Grasshoppers break out — but not as much as 2011
South Plains: Thunderstorms rumbled through the region, bringing much-needed moisture. Unfortunately, the storms also brought hail and high winds. In between the storms, the wind was blowing dirt, and many producers were in sand-fighting mode. Rain accumulations varied greatly from county to county and even farm to farm. There were reports of as little as 0.6 inch to as much as 4 inches. A lot of cotton will have to be replanted due to wind and or hail damage. Estimates of 25,000 to 30,000 acres were lost in southeast Lubbock County alone. Some dryland cotton fields were released by insurance adjusters, while other fields hung in the balance because though they have a stand, there is only moisture in the top few inches of soil. Loss determinations were ongoing. Many producers will plant back with forage sorghum or sunflowers. Rangeland and pasture conditions were improving where there was substantial rain. Cattle remained in mostly fair to good condition and were expected to improve after a couple of weeks with additional forage growth. The storms also hampered the winter wheat harvest. Peanuts were looking good.
Southeast: Summer was in full force in Brazos County. Growing conditions were good in Walker County. Dry conditions in Burleson County were withering pasture grasses. Grasshoppers were a problem in untreated pastures. Chambers County reported a few showers, with crops in good condition. Fort Bend County received scattered rain showers. High temperatures were in the 90s and lows in the low 60s. Orange County had sporadic rains, but soil moisture was adequate, which along with hot weather supported vigorous forage growth.

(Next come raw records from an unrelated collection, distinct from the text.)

Crystal & Space group & Case & Method & Remark & Result & observed \\
\hline
AgCuIn2Se4 & I-42m & S substituting for Se, 1 in 16 & DFT-HSE06 & - & computed max. energy gap near E$_{F}$ 0.677 eV; computed HOMO-LUMO energy gap ΔE$_{HL}$ 0.677 eV & AgCuIn2Se4 (alloy, I-42d): band gap 1.09 eV (film, 300 K, optical transmission) \\
ordered Zr$_{0.5}$Ti$_{0.5}$SSe & - & sheet & BLYP & - & computed band gap 0.00 eV & - \\
Mg$_{3}$Ga & P$\bar{6}$m2 & - & HISS & - & computed band gap 0.00 eV & - \\
Ba$_{2}$Ir$_{3}$RhGa$_{10}$ & Cm & - & PBEsol+DMFT & - & highest long-lived on-site d-electron moment in the paramagnetic (PM) phase 0.031 μB; largest instantaneous d-electron local moment 1.133 μB; mass enhancement factor 1.008 & - \\
HfWO$_{5}$ & Pm & neutral missing tungsten atom (V$_{\mathrm{W}}$) (site 2 of 2), 28-atom cell & AM05 & - & cell spin magnetic moment 5.963 μB; maximum spin magnetic moment on a single atom 0.924 μB & - \\
SrRu$_{2}$Ga$_{5}$ & C2/m & - & DFT-r2SCAN & - & a-axis length 11.22 Å; cell parameter along the b axis 7.121 Å; lattice parameter c 3.979 Å; theoretical density 7.128 g/cm^3; mean nearest-neighbour (NN) spacing 2.564 Å; mean separation ⟨d⟩ between strontium and its 20 closest neighbors 3.567 Å & - \\
MgZn2Cd2HgTe6 & Cm & - & Hartree-Fock & doubtful: it includes the strain energy of another functional's geometry & mixing enthalpy with respect to Cm Mg$_{3}$Cd$_{2}$HgTe$_{6}$ and Cm Zn$_{3}$Cd$_{2}$HgTe$_{6}$ 1.623 meV/atom & - \\
PdPt$_{2}$NiS$_{8}$ & C2/m & - & HSE06+D3 & - & mean separation ⟨d⟩ between platinum and its 6 closest neighbors 2.360 Å; mean separation ⟨d⟩ between palladium and its 6 closest neighbors 2.362 Å & - \\
Mo$_{3}$VS$_{5}$Se$_{3}$ & P3m1 & neutral antisite vanadium on the molybdenum sublattice (site 2 of 3), 36-atom cell, from the pure elements & SevenNet-l3i5 (machine-learned potential) & doubtful: it includes the strain energy of another functional's geometry & ΔE$_{f}$ -0.02 eV & - \\
WRuGe$_{2}$ & Fm$\bar{3}$m & neutral missing ruthenium atom (V$_{\mathrm{Ru}}$), 32-atom cell & DFT-HSE06 & - & density of states within about 0.4 eV of the Fermi energy 0.813 states/eV per atom & - \\
IrGa$_{2}$ & P$\bar{6}$2m & neutral missing gallium atom (V$_{\mathrm{Ga}}$) (12-fold site), 27-atom cell & DFT-r2SCAN & - & density of states within about 0.4 eV of the Fermi energy 0.307 states/eV per atom & - \\
(100) NbAu surface & Cmme & 7.2 Å film & DFT-PBEsol & - & electron work function 4.48 eV & - \\
In$_{3}$Se$_{4}$ & - & sheet & DFT-r2SCAN & - & a-axis length 4.009 Å; vertical height h between the lowest and highest atoms 9.769 Å & - \\
(111) Ti$_{6}$Ga$_{2}$C surface & Fm$\bar{3}$m & 18.7 Å film & DFT-PBEsol & - & mean nearest-neighbour (NN) spacing 2.237 Å; slab thickness between the outermost nuclei 16.49 Å; minimum distance between any two atoms 2.034 Å & - \\
In$_{5}$GaSe$_{4}$S$_{2}$ & P3m1 & - & HSE06+D3(BJ) & - & computed max. energy gap near E$_{F}$ 1.317 eV; computed HOMO-LUMO energy gap ΔE$_{HL}$ 1.317 eV & - \\
Au3Ag7In2 & P3m1 & neutral In vacancy (next to 6 Ag and 6 In), 48-atom cell, from the pure elements & MACE-MPA-0 (machine-learned potential) & - & ΔE$_{f}$ 0.00 eV & - \\
(11$\bar{2}$0) LaPdP surface & P6$_{3}$/mmc & 8.5 Å film & DFT-HSE06 & - & computed band gap 0.46 eV & - \\
aluminium arsenide (AlAs) & - & neutral missing arsenic atom (V$_{\mathrm{As}}$), 54-atom cell, As-rich & rVV10 & doubtful: it includes the strain energy of another functional's geometry & ΔE$_{f}$ 3.50 eV & - \\
ordered CoSe$_{1.75}$S$_{0.25}$ & R3 & - & SevenNet-0 (machine-learned potential) & - & Voigt–Reuss–Hill shear modulus 42.59 GPa; modulus of elasticity (Hill average) 113.3 GPa; largest normal-mode wavenumber at the simulation cell's Brillouin-zone center 233.0 1/cm; mixing enthalpy with respect to Pa$\bar{3}$ CoS$_{2}$ and Pa$\bar{3}$ CoSe$_{2}$ 14.19 meV/atom; ν$_{H}$ 0.330; isotropic aggregate V$_{P}$ 4.914 km s⁻¹ & - \\
TaTi3C4 & Cmmm & neutral C interstitial, 32-atom cell & rMS-RPBEl & - & density of states within about 0.4 eV of the Fermi energy 0.238 states/eV per atom & - \\
CoIr$_{3}$Sb$_{4}$P$_{4}$ & P1 & - & DFT-PBEsol & - & effective mass of electrons 0.47 m_e & - \\
Hf$_{4}$TaMo$_{3}$Nb$_{4}$ & I4mm & - & DFT (LDA) & - & density of states within about 0.4 eV of the Fermi energy 1.268 states/eV per atom & - \\
Ti$_{2}$TaIr & - & (110) film, about 9 Å thick & BLYP & - & density of states within about 0.2 eV of the Fermi energy 0.993 states/eV per atom & - \\
ordered Mg$_{1.5}$Zn$_{0.5}$SnO$_{4}$ & Imm2 & neutral missing magnesium atom (V$_{\mathrm{Mg}}$) (6-fold site), 28-atom cell & DFT-PBEsol & - & cell spin magnetic moment 2 μB; maximum spin magnetic moment on a single atom 0.422 μB & - \\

DFT results

According to SCAN, substitutional scandium on the titanium site in L12 Pd₃Ti (25% Sc doping) (remark: doubtful: the average over energy may be far from the value at the Fermi level itself, and can even change the other way) has an average DOS within approximately ±0.4 eV of the Fermi level of 0.287 states/eV per atom.

At the DFT (r2SCAN) level, a neutral Ca vacancy (4-fold site) in Ca3Pd2 (P4/mbm) (30-atom cell) shows an average DOS within approximately ±0.4 eV of the Fermi level of 0.440 states/eV per atom.

According to HSE03, Hf6ZrNbN8 (Cm) has an average DOS within approximately ±0.4 eV of the Fermi level of 0.286 states/eV per atom.

At the rev-vdW-DF2 level, substitutional vanadium on the ruthenium site in orthorhombic ruthenium diboride (on 1 of 8 sublattice sites) shows an average DOS within approximately ±0.4 eV of the Fermi level of 0.208 states/eV per atom.

According to r²SCAN+D3(BJ)-ATM, neutral oxygen at an interstitial site in N₂Zr₅ (P1̄) (28 atoms/cell) has an average DOS within approximately ±0.4 eV of the Fermi level of 0.595 states/eV per atom.

According to r²SCAN+SOC, a neutral missing phosphorus atom (6-fold site) in HfP₄V₆ (P6̄m2) (33 atoms/cell) has an average DOS within approximately ±0.4 eV of the Fermi level of 0.779 states/eV per atom.

At the DFT (r2SCAN) level, a neutral antimony antisite on the scandium site (site 2 of 3) in Sb₄Sc₅Se (Immm) (30 atoms/cell) shows an average DOS within approximately ±0.4 eV of the Fermi level of 0.277 states/eV per atom.

At the rev-vdW-DF2 level, Pt₂Se₁₀Ta₂Zr (P3m1) shows an average DOS within approximately ±0.4 eV of the Fermi level of 0.322 states/eV per atom.

According to hybrid DFT (HSE06), substitutional lanthanum on the uranium site in Co₂InU₂ (P4/mbm) (on 1 of 12 sublattice sites) has an average DOS within approximately ±0.4 eV of the Fermi level of 0.662 states/eV per atom.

Southwest: Conditions were generally warmer and drier than the week before, though some areas received 2 inches of rain. Crops were doing well, particularly irrigated crops, but even much of dryland corn and grain sorghum was expected to make a crop, with some above-average yields predicted. Hay producers were cutting Sudan, Klein and coastal Bermuda grasses. Cattle were doing well on rangelands with very little supplementation. Grasshoppers were a severe problem in some pastures and gardens.
West Central: Though some scattered showers were reported, generally the district remained hot, dry and windy. Some counties initiated burn bans. Cotton growers continued planting as crop insurance deadlines approached. Rain delayed planting in some areas. Most wheat was harvested. Where there had been rain, summer forage crops were off to a good start with good growth, and rangeland and pastures improved. Livestock remained in fair to good condition, but herd numbers were low with very little restocking. Many stock ponds and tanks remained critically low and some producers continued to haul water. A few areas received rain to produce sufficient runoff to fill ponds and stock tanks to capacity. Pecan growers were irrigating orchards.